Problem to work on: Under this line are the records; write out word for word the part that begins at the line containing "Computed values" and ends at the line containing "HSE06-D3(BJ)//r2SCAN+rVV10 with a", and no more.

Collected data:
▬▬▬▬▬▬
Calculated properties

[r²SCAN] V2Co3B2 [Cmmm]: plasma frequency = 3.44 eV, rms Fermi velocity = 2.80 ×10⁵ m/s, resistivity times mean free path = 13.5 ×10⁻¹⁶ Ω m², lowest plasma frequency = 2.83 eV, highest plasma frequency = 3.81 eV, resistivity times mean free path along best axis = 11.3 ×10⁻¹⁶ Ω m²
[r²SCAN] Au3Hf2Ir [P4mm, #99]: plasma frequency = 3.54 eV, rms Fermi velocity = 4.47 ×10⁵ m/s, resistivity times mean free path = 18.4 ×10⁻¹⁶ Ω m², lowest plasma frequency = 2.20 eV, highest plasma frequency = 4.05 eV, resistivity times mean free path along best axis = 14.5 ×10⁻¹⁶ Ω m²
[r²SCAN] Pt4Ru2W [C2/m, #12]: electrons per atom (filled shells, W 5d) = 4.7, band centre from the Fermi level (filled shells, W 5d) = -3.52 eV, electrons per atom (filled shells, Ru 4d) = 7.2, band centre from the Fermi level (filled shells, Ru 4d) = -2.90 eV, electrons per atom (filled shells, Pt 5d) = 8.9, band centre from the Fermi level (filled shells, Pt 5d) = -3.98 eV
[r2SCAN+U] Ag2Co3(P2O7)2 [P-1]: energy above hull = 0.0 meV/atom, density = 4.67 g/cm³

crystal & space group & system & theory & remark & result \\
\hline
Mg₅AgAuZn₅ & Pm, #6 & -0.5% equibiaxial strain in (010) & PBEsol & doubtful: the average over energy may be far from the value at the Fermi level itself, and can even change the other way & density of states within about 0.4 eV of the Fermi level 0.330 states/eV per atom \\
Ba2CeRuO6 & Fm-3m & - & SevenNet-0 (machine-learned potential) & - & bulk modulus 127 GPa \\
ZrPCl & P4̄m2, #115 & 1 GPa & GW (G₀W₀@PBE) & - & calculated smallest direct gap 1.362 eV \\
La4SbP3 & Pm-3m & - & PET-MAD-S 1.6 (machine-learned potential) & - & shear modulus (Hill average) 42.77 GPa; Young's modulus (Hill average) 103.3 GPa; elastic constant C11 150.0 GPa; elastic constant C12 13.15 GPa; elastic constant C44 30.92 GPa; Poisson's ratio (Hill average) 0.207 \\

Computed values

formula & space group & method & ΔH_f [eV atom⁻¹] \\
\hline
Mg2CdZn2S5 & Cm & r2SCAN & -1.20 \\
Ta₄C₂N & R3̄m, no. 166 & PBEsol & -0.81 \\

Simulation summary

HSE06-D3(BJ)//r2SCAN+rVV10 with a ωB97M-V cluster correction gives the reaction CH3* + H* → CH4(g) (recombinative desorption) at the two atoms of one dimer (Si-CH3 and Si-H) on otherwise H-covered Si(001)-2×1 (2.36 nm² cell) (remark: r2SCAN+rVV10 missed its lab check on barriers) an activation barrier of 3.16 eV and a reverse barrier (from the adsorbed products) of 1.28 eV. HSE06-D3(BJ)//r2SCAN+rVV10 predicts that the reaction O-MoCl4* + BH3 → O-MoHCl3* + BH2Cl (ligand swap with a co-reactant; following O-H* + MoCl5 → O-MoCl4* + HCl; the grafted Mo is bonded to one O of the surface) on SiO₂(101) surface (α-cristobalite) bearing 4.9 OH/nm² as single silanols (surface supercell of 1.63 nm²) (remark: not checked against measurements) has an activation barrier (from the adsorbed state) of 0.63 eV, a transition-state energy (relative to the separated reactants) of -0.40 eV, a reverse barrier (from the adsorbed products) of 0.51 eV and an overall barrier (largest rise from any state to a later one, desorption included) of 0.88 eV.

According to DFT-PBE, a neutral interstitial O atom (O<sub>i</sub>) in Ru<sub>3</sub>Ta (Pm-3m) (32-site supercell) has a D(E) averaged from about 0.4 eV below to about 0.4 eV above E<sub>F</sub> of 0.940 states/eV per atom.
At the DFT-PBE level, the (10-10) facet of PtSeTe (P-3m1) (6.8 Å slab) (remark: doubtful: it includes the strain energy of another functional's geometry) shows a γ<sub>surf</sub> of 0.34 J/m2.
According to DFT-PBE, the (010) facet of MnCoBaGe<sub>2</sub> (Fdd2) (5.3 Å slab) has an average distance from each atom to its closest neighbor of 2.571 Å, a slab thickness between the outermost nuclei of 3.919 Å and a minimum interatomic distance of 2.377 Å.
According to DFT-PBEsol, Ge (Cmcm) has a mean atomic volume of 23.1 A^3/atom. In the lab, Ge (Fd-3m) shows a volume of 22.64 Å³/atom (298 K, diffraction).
▬▬▬▬▬▬
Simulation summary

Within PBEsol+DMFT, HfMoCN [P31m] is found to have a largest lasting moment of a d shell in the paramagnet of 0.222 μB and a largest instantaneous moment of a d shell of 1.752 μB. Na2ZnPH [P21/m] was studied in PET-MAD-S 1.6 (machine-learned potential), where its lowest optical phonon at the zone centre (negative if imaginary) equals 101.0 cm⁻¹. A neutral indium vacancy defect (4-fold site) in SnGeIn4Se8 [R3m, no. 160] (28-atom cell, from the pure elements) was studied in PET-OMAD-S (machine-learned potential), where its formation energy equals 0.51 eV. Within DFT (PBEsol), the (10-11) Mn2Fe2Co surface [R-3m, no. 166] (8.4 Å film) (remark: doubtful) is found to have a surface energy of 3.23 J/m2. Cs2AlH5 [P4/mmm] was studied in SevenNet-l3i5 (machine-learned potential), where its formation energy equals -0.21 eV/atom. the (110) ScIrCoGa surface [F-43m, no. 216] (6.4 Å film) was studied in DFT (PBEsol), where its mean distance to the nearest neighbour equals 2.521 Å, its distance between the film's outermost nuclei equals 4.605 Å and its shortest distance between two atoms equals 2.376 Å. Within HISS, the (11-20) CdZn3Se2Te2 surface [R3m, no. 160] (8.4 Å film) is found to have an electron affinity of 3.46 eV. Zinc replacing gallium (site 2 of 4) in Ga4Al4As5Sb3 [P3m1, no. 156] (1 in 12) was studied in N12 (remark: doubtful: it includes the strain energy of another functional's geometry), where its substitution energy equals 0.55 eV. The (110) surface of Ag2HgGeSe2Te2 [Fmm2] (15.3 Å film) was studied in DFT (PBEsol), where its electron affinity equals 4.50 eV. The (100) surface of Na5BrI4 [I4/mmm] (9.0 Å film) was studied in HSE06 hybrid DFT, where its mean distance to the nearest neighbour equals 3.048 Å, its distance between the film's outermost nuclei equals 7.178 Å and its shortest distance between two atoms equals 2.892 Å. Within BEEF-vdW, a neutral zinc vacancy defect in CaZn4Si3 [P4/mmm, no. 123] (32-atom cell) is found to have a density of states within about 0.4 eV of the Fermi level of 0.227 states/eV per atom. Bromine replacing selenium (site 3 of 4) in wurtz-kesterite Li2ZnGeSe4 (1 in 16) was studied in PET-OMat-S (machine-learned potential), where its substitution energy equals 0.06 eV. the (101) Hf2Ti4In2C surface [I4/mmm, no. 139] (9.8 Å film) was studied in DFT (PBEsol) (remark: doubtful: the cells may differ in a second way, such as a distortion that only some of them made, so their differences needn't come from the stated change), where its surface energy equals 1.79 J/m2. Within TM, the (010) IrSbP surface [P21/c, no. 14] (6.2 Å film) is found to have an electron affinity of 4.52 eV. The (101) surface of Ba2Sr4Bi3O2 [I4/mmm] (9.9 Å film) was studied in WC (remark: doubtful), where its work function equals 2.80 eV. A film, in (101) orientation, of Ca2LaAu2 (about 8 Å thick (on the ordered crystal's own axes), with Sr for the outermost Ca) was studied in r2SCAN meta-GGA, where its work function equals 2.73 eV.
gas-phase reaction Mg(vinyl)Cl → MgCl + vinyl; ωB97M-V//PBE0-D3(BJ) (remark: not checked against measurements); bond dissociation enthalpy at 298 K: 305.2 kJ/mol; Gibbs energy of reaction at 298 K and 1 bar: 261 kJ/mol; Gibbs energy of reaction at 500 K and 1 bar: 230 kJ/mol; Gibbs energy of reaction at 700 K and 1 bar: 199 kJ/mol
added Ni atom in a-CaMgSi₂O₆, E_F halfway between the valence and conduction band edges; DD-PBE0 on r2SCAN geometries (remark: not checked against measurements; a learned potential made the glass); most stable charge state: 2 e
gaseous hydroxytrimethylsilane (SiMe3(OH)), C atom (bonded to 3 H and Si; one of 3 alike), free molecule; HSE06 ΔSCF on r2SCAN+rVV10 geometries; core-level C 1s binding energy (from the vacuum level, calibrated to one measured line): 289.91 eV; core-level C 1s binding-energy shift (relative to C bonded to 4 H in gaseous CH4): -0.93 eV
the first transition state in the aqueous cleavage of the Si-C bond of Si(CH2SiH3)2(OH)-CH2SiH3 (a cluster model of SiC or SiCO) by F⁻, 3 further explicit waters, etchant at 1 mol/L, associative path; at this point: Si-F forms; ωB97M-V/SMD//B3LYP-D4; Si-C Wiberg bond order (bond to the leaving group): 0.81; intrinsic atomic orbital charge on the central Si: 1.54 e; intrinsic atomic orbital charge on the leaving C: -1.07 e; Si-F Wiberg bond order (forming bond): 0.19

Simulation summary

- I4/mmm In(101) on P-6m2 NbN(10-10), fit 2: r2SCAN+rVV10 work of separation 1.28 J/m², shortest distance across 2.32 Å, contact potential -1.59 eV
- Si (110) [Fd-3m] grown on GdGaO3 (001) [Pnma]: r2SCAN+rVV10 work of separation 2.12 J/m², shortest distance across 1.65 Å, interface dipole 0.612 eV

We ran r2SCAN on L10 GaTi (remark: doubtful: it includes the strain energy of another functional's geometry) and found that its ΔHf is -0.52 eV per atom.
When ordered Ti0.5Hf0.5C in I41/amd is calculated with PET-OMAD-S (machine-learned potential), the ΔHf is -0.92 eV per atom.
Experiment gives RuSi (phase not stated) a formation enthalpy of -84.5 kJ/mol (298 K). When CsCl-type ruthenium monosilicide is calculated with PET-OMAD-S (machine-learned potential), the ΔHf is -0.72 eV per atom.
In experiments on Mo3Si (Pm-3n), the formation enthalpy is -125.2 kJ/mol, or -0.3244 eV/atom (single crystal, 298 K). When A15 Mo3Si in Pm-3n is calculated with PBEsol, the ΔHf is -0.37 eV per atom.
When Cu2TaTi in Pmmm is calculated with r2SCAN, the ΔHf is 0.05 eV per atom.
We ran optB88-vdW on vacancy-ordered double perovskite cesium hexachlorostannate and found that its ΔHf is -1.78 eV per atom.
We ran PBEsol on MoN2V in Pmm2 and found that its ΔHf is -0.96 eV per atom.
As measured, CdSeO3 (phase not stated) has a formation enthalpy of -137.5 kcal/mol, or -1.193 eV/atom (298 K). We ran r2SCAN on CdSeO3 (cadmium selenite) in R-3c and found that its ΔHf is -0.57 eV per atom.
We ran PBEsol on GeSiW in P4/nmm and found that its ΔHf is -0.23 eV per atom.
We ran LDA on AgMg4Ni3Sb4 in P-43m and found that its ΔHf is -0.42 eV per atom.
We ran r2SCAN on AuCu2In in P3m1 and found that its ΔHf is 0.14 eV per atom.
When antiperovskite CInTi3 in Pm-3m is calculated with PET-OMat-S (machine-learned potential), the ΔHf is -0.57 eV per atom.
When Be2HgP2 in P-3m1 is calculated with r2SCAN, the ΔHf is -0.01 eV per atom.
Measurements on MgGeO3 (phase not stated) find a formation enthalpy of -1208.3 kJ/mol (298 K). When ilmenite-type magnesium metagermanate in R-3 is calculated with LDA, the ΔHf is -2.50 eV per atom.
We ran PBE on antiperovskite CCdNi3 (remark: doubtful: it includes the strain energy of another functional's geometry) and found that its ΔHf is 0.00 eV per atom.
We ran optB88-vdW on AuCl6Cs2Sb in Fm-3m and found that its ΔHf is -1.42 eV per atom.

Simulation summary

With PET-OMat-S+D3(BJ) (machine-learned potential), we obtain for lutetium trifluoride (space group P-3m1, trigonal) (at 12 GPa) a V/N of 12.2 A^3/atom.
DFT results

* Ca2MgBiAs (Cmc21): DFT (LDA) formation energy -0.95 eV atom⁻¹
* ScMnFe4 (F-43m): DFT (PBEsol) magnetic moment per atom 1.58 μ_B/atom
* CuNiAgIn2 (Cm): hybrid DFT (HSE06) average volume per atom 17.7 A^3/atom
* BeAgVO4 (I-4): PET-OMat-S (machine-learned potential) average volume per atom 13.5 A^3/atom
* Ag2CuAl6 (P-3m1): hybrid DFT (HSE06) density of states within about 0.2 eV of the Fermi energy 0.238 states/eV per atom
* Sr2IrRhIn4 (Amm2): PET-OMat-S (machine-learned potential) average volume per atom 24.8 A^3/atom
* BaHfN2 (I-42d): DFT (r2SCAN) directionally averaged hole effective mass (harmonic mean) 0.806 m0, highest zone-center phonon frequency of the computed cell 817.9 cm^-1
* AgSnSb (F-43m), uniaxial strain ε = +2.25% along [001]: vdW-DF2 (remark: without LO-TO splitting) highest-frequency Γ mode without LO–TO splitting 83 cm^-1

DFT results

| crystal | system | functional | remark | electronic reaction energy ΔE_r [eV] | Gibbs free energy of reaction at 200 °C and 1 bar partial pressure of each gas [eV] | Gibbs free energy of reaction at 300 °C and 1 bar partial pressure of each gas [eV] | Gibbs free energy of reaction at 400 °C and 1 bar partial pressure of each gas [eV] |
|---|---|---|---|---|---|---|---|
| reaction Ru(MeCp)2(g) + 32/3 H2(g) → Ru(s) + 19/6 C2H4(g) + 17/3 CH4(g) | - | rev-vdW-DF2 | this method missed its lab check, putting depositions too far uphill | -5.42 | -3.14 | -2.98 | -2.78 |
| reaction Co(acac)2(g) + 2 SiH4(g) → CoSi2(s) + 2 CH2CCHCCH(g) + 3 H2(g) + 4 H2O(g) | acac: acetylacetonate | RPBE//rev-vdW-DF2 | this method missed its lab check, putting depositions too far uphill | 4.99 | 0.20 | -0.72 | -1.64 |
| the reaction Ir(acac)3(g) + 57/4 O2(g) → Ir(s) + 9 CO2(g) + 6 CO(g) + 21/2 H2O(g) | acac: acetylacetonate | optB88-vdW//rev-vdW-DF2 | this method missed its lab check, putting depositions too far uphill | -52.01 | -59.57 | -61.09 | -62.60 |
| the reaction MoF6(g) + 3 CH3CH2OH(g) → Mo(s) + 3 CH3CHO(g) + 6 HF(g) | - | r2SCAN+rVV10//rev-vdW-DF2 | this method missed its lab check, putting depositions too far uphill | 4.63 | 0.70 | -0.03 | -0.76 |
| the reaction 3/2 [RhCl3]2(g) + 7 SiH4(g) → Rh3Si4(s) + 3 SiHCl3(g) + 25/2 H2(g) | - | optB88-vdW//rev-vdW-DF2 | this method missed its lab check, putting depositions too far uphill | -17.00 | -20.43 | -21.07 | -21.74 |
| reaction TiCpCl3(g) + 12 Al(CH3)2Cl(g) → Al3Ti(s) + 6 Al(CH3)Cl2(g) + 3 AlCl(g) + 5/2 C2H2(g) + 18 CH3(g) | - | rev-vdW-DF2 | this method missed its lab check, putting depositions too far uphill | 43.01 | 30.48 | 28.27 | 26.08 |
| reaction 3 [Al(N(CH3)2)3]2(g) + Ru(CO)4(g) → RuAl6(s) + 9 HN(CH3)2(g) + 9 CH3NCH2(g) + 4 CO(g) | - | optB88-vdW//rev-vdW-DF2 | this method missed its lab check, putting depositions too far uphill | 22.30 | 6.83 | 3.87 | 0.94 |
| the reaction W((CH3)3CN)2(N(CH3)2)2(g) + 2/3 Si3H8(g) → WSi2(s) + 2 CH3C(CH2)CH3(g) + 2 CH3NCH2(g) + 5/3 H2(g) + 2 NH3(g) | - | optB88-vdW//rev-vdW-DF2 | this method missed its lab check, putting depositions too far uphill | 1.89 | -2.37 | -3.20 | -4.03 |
▬▬▬▬▬▬
Response for this exercise:
Computed values

formula & space group & method & ΔH_f [eV atom⁻¹] \\
\hline
Mg2CdZn2S5 & Cm & r2SCAN & -1.20 \\
Ta₄C₂N & R3̄m, no. 166 & PBEsol & -0.81 \\

Simulation summary

HSE06-D3(BJ)//r2SCAN+rVV10 with a ωB97M-V cluster correction gives the reaction CH3* + H* → CH4(g) (recombinative desorption) at the two atoms of one dimer (Si-CH3 and Si-H) on otherwise H-covered Si(001)-2×1 (2.36 nm² cell) (remark: r2SCAN+rVV10 missed its lab check on barriers) an activation barrier of 3.16 eV and a reverse barrier (from the adsorbed products) of 1.28 eV. HSE06-D3(BJ)//r2SCAN+rVV10 predicts that the reaction O-MoCl4* + BH3 → O-MoHCl3* + BH2Cl (ligand swap with a co-reactant; following O-H* + MoCl5 → O-MoCl4* + HCl; the grafted Mo is bonded to one O of the surface) on SiO₂(101) surface (α-cristobalite) bearing 4.9 OH/nm² as single silanols (surface supercell of 1.63 nm²) (remark: not checked against measurements) has an activation barrier (from the adsorbed state) of 0.63 eV, a transition-state energy (relative to the separated reactants) of -0.40 eV, a reverse barrier (from the adsorbed products) of 0.51 eV and an overall barrier (largest rise from any state to a later one, desorption included) of 0.88 eV.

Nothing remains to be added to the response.